Need some help here. My code is working when I am crawling one category page via (scrapy.Spider). However when I try to scrape the next page of same category, it does not seems to goto next page and don't scrape at all.

Here is code

import scrapy
from scrapy import item
from scrapy.http import HtmlResponse,Response
import requests
from bs4 import BeautifulSoup
from scrapy.selector.unified import _response_from_text
from ..items import ScrapybooksspiderItem
class ScrapSpider(scrapy.Spider):
    name = 'scrapp'
    allowed_domains = ['books.toscrape.com']
    start_urls = ['http://books.toscrape.com/']
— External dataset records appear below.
Crystal  Space group  Case  Theory  Remark  Result  experimental value
monoclinic Zn12CoMg  #12  point defect V_Zn[0] (site 2 of 4), 28-atom cell, from the pure elements  OFR2  doubtful: it includes the strain energy of another functional's geometry  defect formation energy 0.43 eV  -
4H-elemental silver (11-20)  #194  4.3 Å film  HSE  -  computed band gap 0.00 eV  bulk Ag (Fm-3m): band gap = 0 eV (a metal, no gap)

AlB2N3 (Cmc2_1) / DFT (PBEsol) / B–neighbour distance averaged over the 4 closest atoms 1.587 Å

[r²SCAN] Al at the Σ5 (001) twist grain boundary in fcc Ir, one solute atom per 0.74 nm² (remark: not checked against measurements): free-surface segregation energy from a substitutional site in bulk Ir (negative if bound) (solute at its most stable site on either fracture surface) = -0.57 eV
[PBEsol + spin-orbit coupling + Landauer transport] hcp-Re(0001)/hcp-Ru(0001) interface, listed from the bottom up, strained by up to 1%, close-packed rows parallel (remark: the same calculation in r2SCAN missed its lab check; an idealized interface; may not be converged): specific resistance = 0.698 fΩ m², mean electron reflection probability (incident from the lower Re) = 38.7 %, mean electron reflection probability (incident from the upper Ru) = 57.5 %, Landauer conductance per area = 0.6891 ×10¹⁵ S/m²
[PBE0-D3(BJ)/SMD//B3LYP-D4] the aqueous cleavage of the Si-N bond of Si(NH2)3-NH2 (a cluster model of silicon nitride) by H3PO4, 3 further explicit waters, etchant at 1 mol/L, an alternative to the lowest path found, associative path (remark: this method missed its lab check; ωB97M-V's Si-N barriers are far below those from measured etch rates): Gibbs energy barrier at 25 °C (largest rise from the reactants or any minimum reached first) = 45.2 kJ/mol
[r²SCAN] interstitial H near the interface of amorphous HfO2 on amorphous InGaZn4O7, 6.4 Å into the amorphous InGaZn4O7 from interface 2, bonded to 1 O at charge +1, bonded to 1 Ga at charge -1 (remark: one site in one model; a metastable level in HSE06; the glass itself may hold the carrier; the same calculation in HSE06 missed its lab check): transition level above valence band of amorphous InGaZn4O7 (0/-1) = 0.87 eV
[r²SCAN] silicon (No. 227), decohesion at a (111) layer of interstitial hydrogen atoms, 1.95 H per nm² or 1 per 4 primitive cells of the plane, neutral cell, cut between atomic planes 2.36 Å apart (remark: may be of another magnetic state): rigid separation energy (at a rigid opening of 0.25 Å) = 0.212 J/m², rigid separation energy (at a rigid opening of 0.45 Å) = 0.533 J/m², rigid separation energy (at a rigid opening of 0.55 Å) = 0.706 J/m², rigid separation energy (at a rigid opening of 0.65 Å) = 0.879 J/m², rigid separation energy (at a rigid opening of 0.9 Å) = 1.293 J/m², rigid separation energy (at a rigid opening of 1.4 Å) = 1.961 J/m²
[LAK] CsCl-type AlPd, r2SCAN structure: product ρλ of resistivity and mean free path (constant mean free path) = 8.12 ×10⁻¹⁶ Ω m²
[r²SCAN] substitutional N at the O site in amorphous HfO₂ between two Ru(0001) electrodes, 9.3 Å from the electrode's outer plane at interface 1, in the amorphous HfO2, at a site bonded to 3 Hf, 10.5×10¹³ per cm² (remark: one site in one model): charge state at the electrode's Fermi level = -1 e, number of Bader electrons that the electrode gains from the defect = -0.40, Bader charge of the N atom = -1.67 e, length of the N atom's shortest bond, to Hf = 1.97 Å
[LDA on r2SCAN+rVV10 geometries] polar orthorhombic Pca2₁ HfO₂ with Y on an Hf site paired with a vacant O site at the 180° domain wall on (100), with the tetragonal pattern kept and the polar layers in register, charge +1, defect at (0.5, 0, 0.5) and (0.25, -0.25, 0.75) of the non-polar parent's cell, 3-fold O site, one defect per 51 Å² of wall, wall moving with oxygen staying in its cation tetrahedron (remark: not checked against measurements; the wall slides freely from some places; the fixed cell favours places midway through a step; depends on the cell's width; a well on the path isn't counted; uncorrected for its images' field, which can attract the wall): highest overall climb for the wall to pass the defect (easier direction) = 0.879 eV, highest overall climb for the wall to pass the defect (harder direction) = 1.058 eV
[r2SCAN-D4//ωB97X-D3(BJ)] gaseous TaCl2⁻, triplet, anion of: tantalum dichloride (remark: the singlet is spin-contaminated, so the true gap is probably about twice this; a ground state's spin is unsure): electronic energy of the singlet relative to the triplet = -0.10 eV
[RPBE//rev-vdW-DF2] the reaction SiHF* → SiH* + F* on Si-terminated C54-TiSi2(111) precovered with 17.6 Si per nm², 1.36 nm² cell (remark: the surface itself rearranges; the layer rearranges into a lower form than its reference; the layer has a lower arrangement that the search missed; the search may have missed a lower arrangement of the layer): activation barrier from the adsorbed reactant = 1.47 eV
[HSE06 on r2SCAN geometries] amorphous In-Ga mixed oxide with a molar In-to-Ga ratio of 1:5, H atom (neighbours Ga at 1.66 Å (which has 4 O), Ga at 1.77 Å (4 O); nearest O at 2.62 and 2.66 Å) at an O vacancy holding one H (charge 0; as H on metal; the missing O was bonded to 3 Ga; nearest metals Ga at 1.8 Å, Ga at 1.8 Å, Ga at 2.4 Å, Ga at 3.4 Å and Ga at 3.5 Å) (remark: not checked against measurements; a learned potential made the glass; this form is never the stable one in HSE06): isotropic ¹H hyperfine coupling = 5.2 MHz, principal ¹H hyperfine value (smallest in size) = 4.1 MHz, principal ¹H hyperfine value (middle in size) = 4.6 MHz, principal ¹H hyperfine value (largest in size) = 6.9 MHz
[ωB97M-V/SMD//B3LYP-D4 with 12 explicit outer waters plus a DLPNO-CCSD(T) correction found without them] C₇H₅O₂⁻ binding to [Al(H₂O)₆]³⁺ in water (giving [Al(C₇H₅O₂)(H₂O)₅]²⁺ + H₂O), ligand, in any protonation state: benzoate (remark: the same calculation in ωB97M-V/SMD missed its lab check; the method's mean absolute error on like measurements is 2.3 log units): log10 of the binding constant at 25 °C = 3.3
[r²SCAN] rutile SnO2 (P42/mnm), interstitial C, in the lowest form on its migration path (remark: a rival form or path lies close; not checked against measurements): lowest principal value of the elastic dipole (positive if it expands the crystal) (charge +4, Fermi level at the valence band top) = 2.3 eV, middle principal value of the elastic dipole (positive if it expands the crystal) (charge +4, Fermi level at the valence band top) = 3.2 eV, highest principal value of the elastic dipole (positive if it expands the crystal) (charge +4, Fermi level at the valence band top) = 22.6 eV
[ωB97M-V//ωB97X-D3(BJ)] gaseous MnI(CO)3, name: tricarbonyliodomanganese (remark: not checked against measurements; far from the other functionals; a ground state's spin is unsure): adiabatic ionization energy = 6.71 eV
[ωB97M-V/C-PCM//B3LYP-D4] the aqueous cleavage of the Ge-F bond of [GeF4-F]⁻ by water, 3 further explicit waters, in pure water, associative path (remark: this method missed its lab check; the change with temperature is unreliable): log10 of the Eyring rate per bond in s⁻¹ (80 °C, in pure water) = 4.2, log10 of the Eyring rate per bond in s⁻¹ (160 °C, in pure water) = 5.7
[r2SCAN+rVV10//rev-vdW-DF2] CH₃CHCHC(a) → CH₂CHCHC(a) + H(a) on the Rh(111) facet (remark: the same calculation in rev-vdW-DF2 missed its lab check; the slab's lower magnetic state isn't used): activation barrier from the adsorbed reactant = 0.39 eV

    def parse(self, response):
        categ=response.xpath('//div[@class="side_categories"]/ul[@class="nav nav-list"]/li/ul/li')
        # for category in  categ:
        Category_Name=categ.xpath('.//a[contains(text(),"Historical Fiction")]/text()').get().replace('\n',"").strip()
        Kategorylink=categ.xpath('.//a[contains(text(),"Historical Fiction")]/@href').get().replace('\n',"").strip()
        yield response.follow(Kategorylink,callback=self.info_parse,cb_kwargs={'category_name':Category_Name,'Category_link':Kategorylink})
    
    def info_parse(self,response,category_name,Category_link):
        
        bookurl=response.xpath('//section/div/ol/li/article[@class="product_pod"]/h3/a/@href')
        
        for books in bookurl:
            BOOK=books.get()
            Boooks_info_url=response.urljoin(BOOK)        
            respons = Boooks_info_url            
            ponse = HtmlResponse(url=respons, body=requests.get(respons).text, encoding='utf-8') 
            bookprize=ponse.xpath('//*/p[@class="price_color"]/text()').get()                  
            yield {
                'Category_Name':category_name,                
                'Category_link':Category_link,
                'Bookurl':Boooks_info_url,
                'Bookprize':bookprize
            }

        next_page=response.xpath('//*[@class="next"]/a[contains(text(),"next")]/@href').get()
        if next_page:        
         word=Category_link          
         listst=word.split('/')
         length=len(listst)
         final_length=length-1
         lam=listst[-1]
         dellast=listst.pop()
         listst.insert(final_length,next_page)
         del listst[:-1]
         newst="/".join(listst)
         final_url=newst  
         print('\n',final_url,'\n')          
         yield response.follow(url=final_url,callback=self.info_parse)
                 
            

here is command prompt output

{'Category_Name': 'Historical Fiction', 'Category_link': 'catalogue/category/books/historical-fiction_4/index.html', 'Bookurl': 'http://books.toscrape.com/catalogue/the-guernsey-literary-and-potato-peel-pie-society_253/index.html', 'Bookprize': '£49.53'}
2021-09-29 04:30:25 [urllib3.connectionpool] DEBUG: Starting new HTTP connection (1): books.toscrape.com:80
2021-09-29 04:30:26 [urllib3.connectionpool] DEBUG: http://books.toscrape.com:80 "GET /catalogue/girl-in-the-blue-coat_160/index.html HTTP/1.1" 200 None
2021-09-29 04:30:26 [scrapy.core.scraper] DEBUG: Scraped from <200 http://books.toscrape.com/catalogue/category/books/historical-fiction_4/index.html>
{'Category_Name': 'Historical Fiction', 'Category_link': 'catalogue/category/books/historical-fiction_4/index.html', 'Bookurl': 'http://books.toscrape.com/catalogue/girl-in-the-blue-coat_160/index.html', 'Bookprize': '£46.83'}

 page-2.html

2021-09-29 04:30:26 [scrapy.core.engine] DEBUG: Crawled (200) <GET http://books.toscrape.com/catalogue/category/books/historical-fiction_4/page-2.html> (referer: http://books.toscrape.com/catalogue/category/books/historical-fiction_4/index.html)
2021-09-29 04:30:26 [scrapy.core.scraper] ERROR: Spider error processing <GET http://books.toscrape.com/catalogue/category/books/historical-fiction_4/page-2.html> (referer: http://books.toscrape.com/catalogue/category/books/historical-fiction_4/index.html)
Traceback (most recent call last):
  File "C:\Users\Abu Bakar Siddique\AppData\Local\Programs\Python\Python39\lib\site-packages\twisted\internet\defer.py", line 858, in _runCallbacks
    current.result = callback(  # type: ignore[misc]
TypeError: info_parse() missing 2 required positional arguments: 'category_name' and 'Category_link'
2021-09-29 04:30:26 [scrapy.core.engine] INFO: Closing spider (finished)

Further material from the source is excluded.